EXERCISE DETAILS> State how many lines in the following entries contain the word "Formula". No other output.

*** DATA IN THIS EXERCISE Section Begins ***

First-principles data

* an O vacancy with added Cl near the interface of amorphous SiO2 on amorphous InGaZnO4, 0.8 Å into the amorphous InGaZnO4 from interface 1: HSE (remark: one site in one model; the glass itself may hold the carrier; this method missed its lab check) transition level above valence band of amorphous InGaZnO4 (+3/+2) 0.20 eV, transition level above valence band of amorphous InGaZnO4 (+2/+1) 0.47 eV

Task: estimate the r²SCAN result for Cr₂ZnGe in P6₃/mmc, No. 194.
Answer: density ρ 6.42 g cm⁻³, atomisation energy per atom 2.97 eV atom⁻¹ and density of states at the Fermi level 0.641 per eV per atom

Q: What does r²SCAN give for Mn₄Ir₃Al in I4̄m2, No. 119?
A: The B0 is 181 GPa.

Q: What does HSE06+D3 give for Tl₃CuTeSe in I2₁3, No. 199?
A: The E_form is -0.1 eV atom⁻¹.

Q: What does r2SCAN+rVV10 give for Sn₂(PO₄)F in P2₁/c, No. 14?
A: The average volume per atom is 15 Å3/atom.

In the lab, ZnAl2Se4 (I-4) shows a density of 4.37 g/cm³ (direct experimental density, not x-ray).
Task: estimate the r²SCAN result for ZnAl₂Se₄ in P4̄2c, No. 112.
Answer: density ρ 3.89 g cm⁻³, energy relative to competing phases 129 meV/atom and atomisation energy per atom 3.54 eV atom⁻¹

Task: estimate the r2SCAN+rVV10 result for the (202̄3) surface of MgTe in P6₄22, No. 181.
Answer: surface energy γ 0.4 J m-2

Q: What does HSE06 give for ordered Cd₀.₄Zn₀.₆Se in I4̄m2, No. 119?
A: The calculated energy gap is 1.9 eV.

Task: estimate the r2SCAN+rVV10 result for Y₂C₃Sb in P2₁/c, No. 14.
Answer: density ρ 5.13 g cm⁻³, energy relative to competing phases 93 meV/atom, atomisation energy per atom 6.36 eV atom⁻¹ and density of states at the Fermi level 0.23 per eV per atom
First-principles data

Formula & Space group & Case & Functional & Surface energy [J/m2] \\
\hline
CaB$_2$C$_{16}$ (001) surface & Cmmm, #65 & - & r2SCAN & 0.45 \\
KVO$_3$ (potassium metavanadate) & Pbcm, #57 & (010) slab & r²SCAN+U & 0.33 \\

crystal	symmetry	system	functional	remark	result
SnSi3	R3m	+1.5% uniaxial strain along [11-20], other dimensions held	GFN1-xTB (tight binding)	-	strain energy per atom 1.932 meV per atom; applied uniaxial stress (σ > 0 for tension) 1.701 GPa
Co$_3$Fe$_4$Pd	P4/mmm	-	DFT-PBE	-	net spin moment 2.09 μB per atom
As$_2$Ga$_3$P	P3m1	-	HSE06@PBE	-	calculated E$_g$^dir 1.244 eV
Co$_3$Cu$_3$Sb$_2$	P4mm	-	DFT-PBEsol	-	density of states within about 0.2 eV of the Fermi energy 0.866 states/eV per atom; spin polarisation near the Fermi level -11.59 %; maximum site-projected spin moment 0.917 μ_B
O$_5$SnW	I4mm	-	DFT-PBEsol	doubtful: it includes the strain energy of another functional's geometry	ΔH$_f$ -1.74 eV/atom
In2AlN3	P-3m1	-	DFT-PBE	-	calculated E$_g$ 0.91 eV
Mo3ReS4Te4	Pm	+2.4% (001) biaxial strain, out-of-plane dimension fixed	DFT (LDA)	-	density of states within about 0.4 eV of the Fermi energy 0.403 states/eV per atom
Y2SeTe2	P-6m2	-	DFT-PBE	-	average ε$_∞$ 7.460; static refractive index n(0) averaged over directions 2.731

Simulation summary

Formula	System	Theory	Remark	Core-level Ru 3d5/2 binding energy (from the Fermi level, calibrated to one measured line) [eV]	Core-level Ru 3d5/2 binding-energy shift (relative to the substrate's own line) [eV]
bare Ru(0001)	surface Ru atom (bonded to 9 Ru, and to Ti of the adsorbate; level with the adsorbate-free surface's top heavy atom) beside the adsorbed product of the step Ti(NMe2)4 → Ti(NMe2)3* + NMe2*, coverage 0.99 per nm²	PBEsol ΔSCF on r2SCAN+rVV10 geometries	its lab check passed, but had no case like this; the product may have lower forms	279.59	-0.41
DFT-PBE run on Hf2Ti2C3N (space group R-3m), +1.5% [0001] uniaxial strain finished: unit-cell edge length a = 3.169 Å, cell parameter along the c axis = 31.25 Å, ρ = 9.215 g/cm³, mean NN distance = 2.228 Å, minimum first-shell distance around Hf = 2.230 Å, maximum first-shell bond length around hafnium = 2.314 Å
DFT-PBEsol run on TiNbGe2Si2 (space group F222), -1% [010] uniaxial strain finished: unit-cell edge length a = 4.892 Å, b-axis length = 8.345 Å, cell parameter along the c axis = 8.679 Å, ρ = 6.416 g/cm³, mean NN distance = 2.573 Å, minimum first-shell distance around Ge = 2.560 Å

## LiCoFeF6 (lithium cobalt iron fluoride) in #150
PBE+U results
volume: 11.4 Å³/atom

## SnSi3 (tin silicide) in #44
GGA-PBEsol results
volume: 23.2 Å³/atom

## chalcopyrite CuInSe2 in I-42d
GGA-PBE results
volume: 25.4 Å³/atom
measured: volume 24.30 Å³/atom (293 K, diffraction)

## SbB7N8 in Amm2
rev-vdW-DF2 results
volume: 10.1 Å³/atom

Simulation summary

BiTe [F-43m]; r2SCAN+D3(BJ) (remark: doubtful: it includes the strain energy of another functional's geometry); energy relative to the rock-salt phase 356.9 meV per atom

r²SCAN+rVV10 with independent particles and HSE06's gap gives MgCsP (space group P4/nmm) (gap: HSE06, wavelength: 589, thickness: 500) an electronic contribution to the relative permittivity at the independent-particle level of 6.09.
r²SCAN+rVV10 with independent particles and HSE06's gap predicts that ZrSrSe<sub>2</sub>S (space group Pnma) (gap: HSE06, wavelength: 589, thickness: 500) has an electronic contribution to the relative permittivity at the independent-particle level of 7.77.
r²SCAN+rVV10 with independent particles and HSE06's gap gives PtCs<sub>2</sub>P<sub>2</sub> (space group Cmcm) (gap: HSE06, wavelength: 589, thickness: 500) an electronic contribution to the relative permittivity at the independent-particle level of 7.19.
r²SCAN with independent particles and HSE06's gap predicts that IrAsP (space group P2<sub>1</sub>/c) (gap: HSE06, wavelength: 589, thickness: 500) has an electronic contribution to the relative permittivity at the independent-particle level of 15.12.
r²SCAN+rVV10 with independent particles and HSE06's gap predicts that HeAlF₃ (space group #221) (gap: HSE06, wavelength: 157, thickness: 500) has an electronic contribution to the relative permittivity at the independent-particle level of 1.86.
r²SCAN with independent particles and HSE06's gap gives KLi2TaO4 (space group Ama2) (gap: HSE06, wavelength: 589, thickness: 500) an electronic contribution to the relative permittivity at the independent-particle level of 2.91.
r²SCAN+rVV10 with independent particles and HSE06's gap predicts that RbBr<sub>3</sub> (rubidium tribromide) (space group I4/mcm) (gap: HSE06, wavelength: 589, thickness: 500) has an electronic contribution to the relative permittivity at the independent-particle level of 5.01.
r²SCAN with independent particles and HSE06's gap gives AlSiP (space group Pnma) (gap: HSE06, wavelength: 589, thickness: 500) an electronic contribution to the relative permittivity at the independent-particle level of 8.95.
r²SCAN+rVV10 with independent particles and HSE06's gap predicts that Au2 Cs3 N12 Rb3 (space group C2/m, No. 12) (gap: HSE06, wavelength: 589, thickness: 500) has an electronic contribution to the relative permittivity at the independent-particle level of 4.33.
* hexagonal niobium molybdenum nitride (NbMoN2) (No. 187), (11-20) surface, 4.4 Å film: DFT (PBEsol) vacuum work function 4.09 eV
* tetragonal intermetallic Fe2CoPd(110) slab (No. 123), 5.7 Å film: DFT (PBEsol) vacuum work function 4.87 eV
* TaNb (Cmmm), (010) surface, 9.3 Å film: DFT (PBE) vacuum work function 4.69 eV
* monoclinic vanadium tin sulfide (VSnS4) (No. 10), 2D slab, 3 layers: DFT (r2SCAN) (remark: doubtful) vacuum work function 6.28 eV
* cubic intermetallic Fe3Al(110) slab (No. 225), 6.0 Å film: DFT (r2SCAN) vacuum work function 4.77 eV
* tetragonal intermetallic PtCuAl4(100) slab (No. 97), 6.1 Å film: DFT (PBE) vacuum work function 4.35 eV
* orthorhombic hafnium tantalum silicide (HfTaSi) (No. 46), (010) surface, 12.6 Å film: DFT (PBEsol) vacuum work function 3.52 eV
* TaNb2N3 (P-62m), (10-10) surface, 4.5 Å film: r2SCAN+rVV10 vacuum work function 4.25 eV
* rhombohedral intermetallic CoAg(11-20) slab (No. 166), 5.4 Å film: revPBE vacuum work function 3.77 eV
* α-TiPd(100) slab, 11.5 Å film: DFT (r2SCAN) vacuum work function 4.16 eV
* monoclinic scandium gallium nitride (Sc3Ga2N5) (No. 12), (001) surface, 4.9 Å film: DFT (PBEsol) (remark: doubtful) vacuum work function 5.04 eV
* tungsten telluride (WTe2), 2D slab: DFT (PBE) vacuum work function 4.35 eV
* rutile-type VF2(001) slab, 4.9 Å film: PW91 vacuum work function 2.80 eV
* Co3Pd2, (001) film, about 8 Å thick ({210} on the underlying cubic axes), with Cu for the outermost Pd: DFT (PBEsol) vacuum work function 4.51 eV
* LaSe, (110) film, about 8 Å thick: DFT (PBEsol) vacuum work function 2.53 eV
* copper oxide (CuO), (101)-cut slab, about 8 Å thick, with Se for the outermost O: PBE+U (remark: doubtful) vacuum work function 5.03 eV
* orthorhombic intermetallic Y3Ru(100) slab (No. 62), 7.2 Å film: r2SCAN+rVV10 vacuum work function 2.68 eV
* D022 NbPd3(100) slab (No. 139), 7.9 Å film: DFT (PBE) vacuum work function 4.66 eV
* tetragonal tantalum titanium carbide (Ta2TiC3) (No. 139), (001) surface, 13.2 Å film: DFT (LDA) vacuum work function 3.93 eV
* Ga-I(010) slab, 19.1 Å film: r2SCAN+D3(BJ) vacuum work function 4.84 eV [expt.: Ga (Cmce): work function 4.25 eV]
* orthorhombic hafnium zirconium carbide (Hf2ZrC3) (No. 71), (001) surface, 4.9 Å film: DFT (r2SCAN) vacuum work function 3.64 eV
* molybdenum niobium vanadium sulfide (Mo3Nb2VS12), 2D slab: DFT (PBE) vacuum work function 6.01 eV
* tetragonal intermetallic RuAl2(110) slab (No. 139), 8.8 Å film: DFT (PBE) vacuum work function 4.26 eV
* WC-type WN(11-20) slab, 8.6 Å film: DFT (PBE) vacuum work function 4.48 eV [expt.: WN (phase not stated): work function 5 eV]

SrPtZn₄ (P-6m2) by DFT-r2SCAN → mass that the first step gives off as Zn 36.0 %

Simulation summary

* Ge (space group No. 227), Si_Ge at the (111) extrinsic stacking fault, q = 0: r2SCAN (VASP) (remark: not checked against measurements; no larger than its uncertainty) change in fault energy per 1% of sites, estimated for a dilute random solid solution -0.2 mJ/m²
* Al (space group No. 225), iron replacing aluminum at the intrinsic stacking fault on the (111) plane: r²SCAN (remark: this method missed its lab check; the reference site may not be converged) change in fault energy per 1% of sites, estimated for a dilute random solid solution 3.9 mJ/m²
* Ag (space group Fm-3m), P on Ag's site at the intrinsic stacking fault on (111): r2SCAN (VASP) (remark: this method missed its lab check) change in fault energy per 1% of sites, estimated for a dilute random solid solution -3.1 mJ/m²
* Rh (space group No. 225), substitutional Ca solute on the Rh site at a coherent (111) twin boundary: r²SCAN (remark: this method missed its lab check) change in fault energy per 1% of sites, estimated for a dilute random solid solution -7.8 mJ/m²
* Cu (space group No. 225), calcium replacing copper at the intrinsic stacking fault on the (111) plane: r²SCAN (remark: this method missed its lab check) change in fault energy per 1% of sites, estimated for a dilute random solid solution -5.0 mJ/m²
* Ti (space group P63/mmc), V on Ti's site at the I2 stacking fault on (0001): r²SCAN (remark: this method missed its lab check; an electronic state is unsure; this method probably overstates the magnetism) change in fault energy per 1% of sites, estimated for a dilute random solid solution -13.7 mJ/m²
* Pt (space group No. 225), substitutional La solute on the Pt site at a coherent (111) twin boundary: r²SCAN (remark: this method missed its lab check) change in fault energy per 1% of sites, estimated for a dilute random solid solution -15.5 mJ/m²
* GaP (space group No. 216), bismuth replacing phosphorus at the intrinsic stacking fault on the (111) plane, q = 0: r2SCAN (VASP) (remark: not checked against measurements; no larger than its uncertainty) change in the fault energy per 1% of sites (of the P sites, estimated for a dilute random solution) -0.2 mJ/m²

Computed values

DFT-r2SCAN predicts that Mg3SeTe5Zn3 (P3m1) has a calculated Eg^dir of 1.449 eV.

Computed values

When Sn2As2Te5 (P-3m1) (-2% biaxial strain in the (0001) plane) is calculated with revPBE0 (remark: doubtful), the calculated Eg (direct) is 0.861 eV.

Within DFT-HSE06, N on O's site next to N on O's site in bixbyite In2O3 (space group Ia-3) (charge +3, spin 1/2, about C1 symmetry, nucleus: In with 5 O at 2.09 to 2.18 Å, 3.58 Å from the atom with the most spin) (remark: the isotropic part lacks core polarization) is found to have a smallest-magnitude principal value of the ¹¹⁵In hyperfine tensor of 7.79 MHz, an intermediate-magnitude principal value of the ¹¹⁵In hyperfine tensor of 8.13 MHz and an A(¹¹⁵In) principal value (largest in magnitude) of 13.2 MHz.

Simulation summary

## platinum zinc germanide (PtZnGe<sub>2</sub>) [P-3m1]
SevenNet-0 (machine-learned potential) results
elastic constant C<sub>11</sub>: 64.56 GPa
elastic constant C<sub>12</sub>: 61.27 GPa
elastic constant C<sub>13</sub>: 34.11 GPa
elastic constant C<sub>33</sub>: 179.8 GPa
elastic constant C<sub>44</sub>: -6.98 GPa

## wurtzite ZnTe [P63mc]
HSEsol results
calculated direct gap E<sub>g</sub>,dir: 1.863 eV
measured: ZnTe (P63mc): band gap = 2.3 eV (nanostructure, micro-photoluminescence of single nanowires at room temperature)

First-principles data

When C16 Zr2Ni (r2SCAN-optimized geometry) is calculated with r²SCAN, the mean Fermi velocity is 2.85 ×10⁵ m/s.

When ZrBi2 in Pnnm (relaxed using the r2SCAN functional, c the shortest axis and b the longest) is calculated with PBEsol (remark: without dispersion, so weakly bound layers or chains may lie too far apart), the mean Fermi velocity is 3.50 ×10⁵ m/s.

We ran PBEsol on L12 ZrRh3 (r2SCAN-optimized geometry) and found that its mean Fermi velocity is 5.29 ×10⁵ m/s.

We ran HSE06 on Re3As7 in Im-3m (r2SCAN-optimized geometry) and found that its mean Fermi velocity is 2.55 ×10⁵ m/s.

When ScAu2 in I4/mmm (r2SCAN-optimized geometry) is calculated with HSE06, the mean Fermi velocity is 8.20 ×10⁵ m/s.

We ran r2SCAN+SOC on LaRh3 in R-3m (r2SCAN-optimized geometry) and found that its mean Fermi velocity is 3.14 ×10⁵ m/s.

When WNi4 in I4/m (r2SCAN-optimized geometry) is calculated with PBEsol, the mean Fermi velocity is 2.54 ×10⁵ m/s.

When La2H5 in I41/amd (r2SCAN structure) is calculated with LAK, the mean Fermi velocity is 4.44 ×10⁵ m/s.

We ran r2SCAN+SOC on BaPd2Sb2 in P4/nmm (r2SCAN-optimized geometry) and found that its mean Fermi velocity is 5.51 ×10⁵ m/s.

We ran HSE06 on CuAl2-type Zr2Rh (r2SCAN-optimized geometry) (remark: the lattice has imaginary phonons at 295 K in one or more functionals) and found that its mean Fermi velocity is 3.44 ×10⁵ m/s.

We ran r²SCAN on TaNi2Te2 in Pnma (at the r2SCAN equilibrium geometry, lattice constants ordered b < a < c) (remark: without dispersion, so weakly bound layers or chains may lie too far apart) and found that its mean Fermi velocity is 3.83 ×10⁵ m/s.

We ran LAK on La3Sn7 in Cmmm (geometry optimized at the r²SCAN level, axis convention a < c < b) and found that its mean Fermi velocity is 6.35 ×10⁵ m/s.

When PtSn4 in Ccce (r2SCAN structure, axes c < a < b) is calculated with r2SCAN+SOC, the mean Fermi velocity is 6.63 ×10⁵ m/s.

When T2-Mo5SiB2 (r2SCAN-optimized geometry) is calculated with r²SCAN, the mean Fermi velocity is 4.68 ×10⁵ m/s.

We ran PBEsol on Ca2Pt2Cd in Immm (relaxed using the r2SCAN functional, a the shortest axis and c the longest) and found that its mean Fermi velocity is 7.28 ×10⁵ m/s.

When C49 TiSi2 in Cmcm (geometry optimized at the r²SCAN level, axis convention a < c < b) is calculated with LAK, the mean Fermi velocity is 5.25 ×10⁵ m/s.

*** DATA IN THIS EXERCISE Section Ends ***

FINAL ANSWER> 2